Have I misunderstood something fundamentally with how locks work; or is the suggestion for these hints related to some other similar but different use case?


Solution

  • John is right in as these are optimizations, but in SQL world these optimizations can mean the difference between 'fast' vs. 'unbearable size-of-data slow' and/or the difference between 'works' vs. 'unusable deadlock mess'.

    The readpast hint is clear. For the other two, I feel I need to add a bit more context:

    • ROWLOCK hint is to prevent page lock granularity scans. The lock granularity (row vs. page) is decided upfront when the query starts and is based on an estimate of the number pages that the query will scan (the third granularity, table, will only be used in special cases and does not apply here). Normally dequeue operations should never have to scan so many pages so that page granularity is considered by the engine. But I've seen 'in the wild' cases when the engine decided to use page lock granularity, and this leads to blocking and deadlocks in dequeue
    • UPDLOCK is needed to prevent the upgrade lock deadlock scenario. The UPDATE statement is logically split into a search for the rows that need to be updated and then update the rows. The search needs to lock the rows it evaluates. If the row qualifies (meets the WHERE condition) then the row is updated, and update is always an exclusive lock. So the question is how do you lock the rows during the search? If you use a shared lock then two UPDATE will look at the same row (they can, since the shared lock allows them), both decide the row qualifies and both try to upgrade the lock to exclusive -> deadlock. If you use exclusive locks during the search the deadlock cannot happen, but then UPDATE will conflict on all rows evaluated with any other read, even if the row does not qualifies (not to mention that Exclusive locks cannot be released early w/o breaking two-phase-locking).

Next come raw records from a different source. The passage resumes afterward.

DFT results

According to rev-vdW-DF2, 1T-tantalum diselenide (+2% biaxial strain in the (0001) plane, other dimensions held) has a mean distance to the nearest neighbour of 2.618 Å, a shortest distance from Ta to its first shell of neighbours of 2.618 Å and a longest distance from Ta to its first shell of neighbours of 2.618 Å.
At the PBEsol level, Hf₂O₈SiW [I4̄m2] shows a volume of 11.6 Å³ per atom.
In the lab, PbO2 (P42/mnm) shows a volume of 13.88 Å³/atom (diffraction). At the PBEsol level, beta-PbO2 [P42/mnm] shows a volume of 14.2 Å³ per atom.
At the PBE level, a sheet of Re3S4Se2 (remark: doubtful: it includes the strain energy of another functional's geometry) shows a formation energy of -0.27 eV per atom.
According to EAM (force field), the Fe-Cu compound Fe₅Cu₃ [I4/mmm] (remark: without LO-TO splitting) has a highest zone-center phonon frequency of 270 cm⁻¹.
According to r2SCAN, the barium zirconium tin oxide Ba₃Zr₂SnO₉ [P4/mmm] (at 4 GPa) has a lattice constant a of 4.158 Å, a lattice constant c of 12.41 Å, a density of 6.633 g/cm³ and a mean distance to the nearest neighbour of 2.237 Å.
According to r2SCAN, K2Sb4S7 [C2/c] has a formation energy of -0.67 eV per atom.
At the PBE level, the barium hafnium titanium oxide Ba₃HfTi₂O₉ [P4mm] (-3% uniaxial strain along [001], other dimensions held) shows a calculated band gap of 1.81 eV.
According to PBEsol, Hg2SeTe [P3m1] (+1.2% uniaxial strain along [11-20]) (remark: doubtful: the gap is so narrow that the bands may be crossed or inverted) has a calculated smallest direct gap of 0.046 eV.
At the PBEsol level, Co₂OS [R3m] shows a density of states within about 0.2 eV of the Fermi level of 1.773 states/eV per atom, a mean Fermi velocity of 1.063 10⁵ m/s and a largest spin moment on one atom of 1.900 μB.
According to PET-OMAD-S+D3(BJ) (machine-learned potential), Ga₃InS₂Se₂ [P3m1] (+2% uniaxial strain along [11-20]) has an energy relative to the unstrained cell of 2.056 meV/atom and a uniaxial stress, positive in tension of 1.475 GPa.
According to PET-MAD-S 1.6 (machine-learned potential), the platinum zinc selenide PtZnSe₂ [C2/m] (remark: without LO-TO splitting) has a highest zone-center phonon frequency of 285 cm⁻¹.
Within r2SCAN+rVV10 on r2SCAN geometries, the recoil ejection of H from the surface of (2×1)-reconstructed Si(100) surface with one H per dimer atom, to which 0.8 HCl per nm² are then added (H bonded to 1 surface Si atom and 0.49 Å lower than the highest atom, initial velocity along the outward normal, 1.18 nm² supercell, T = 0 K) (remark: the same calculation in r2SCAN missed its lab check on differences between elements' cohesive energies) is found to have a neutral H removal energy at frozen geometry of 3.52 eV.
The recoil ejection of SiCl3 from the surface of H-passivated Si₀.₅Ge₀.₅(100)-2×1 (one H on every dimer atom) after an uptake of 2.4 HCl/nm² (SiCl₃ launched as a whole along the outward normal, its Si having 1 bond to surface Ge and lying 1.08 Å below the outermost atom, 1.22 nm² surface cell, T = 0 K) was studied in RPBE on r2SCAN geometries (remark: not checked against measurements), where its neutral SiCl₃ removal energy at frozen geometry equals 2.19 eV.
Within HSE06 on r2SCAN geometries, the recoil ejection of CH3 from the surface of α-cristobalite SiO2(101) with 4.9 OCH3 per nm² (CH₃ launched as a whole along the outward normal, its C having 1 bond to surface O and lying 1.02 Å below the outermost atom, 1.63 nm² surface cell, T = 0 K) (remark: not checked against measurements) is found to have a neutral CH₃ removal energy at frozen geometry of 4.65 eV.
Computed values

At the HISS + transition-state theory with r²SCAN prefactors level, O vacancy in amorphous In–Ga–Zn–O with a cation ratio In:Ga:Zn of 1:1:2 (realization no. 8 of the 162-atom cell) (remark: a learned potential made the glass; not checked against measurements; corrected for the glass's own relaxation) shows a base-10 logarithm of the defect diffusivity in cm²/s at 100 °C in the +2 charge state of -24.0, a base-10 logarithm of the defect diffusivity in cm²/s at 200 °C in the +2 charge state of -18.9, a base-10 logarithm of the defect diffusivity in cm²/s at 300 °C in the +2 charge state of -15.5 and a base-10 logarithm of the defect diffusivity in cm²/s at 400 °C in the +2 charge state of -13.1.

At the B2GP-PLYP-D3(BJ)//ωB97X-D3(BJ) level, the gas-phase dissociation SiMe3(NC4H8) → SiMe2(NC4H8) + CH3 (ligand: pyrrolidino) (remark: not checked against measurements) shows a bond dissociation energy D_0 of 3.78 eV.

This is why there is an U mode lock, one that is compatible with Shared (so that UPDATE evaluation of candidate rows does not block reads) but is incompatible with another U (so that two UPDATEs do not deadlock). There are two reasons why the typical CTE based dequeue needs this hint:

      1. because is a CTE the query processing does not understand always that the SELECT inside the CTE is the target of an UPDATE and should use U mode locks and
      2. the dequeue operation will always go after the same rows to update (the rows being 'dequeued') so deadlocks are frequent.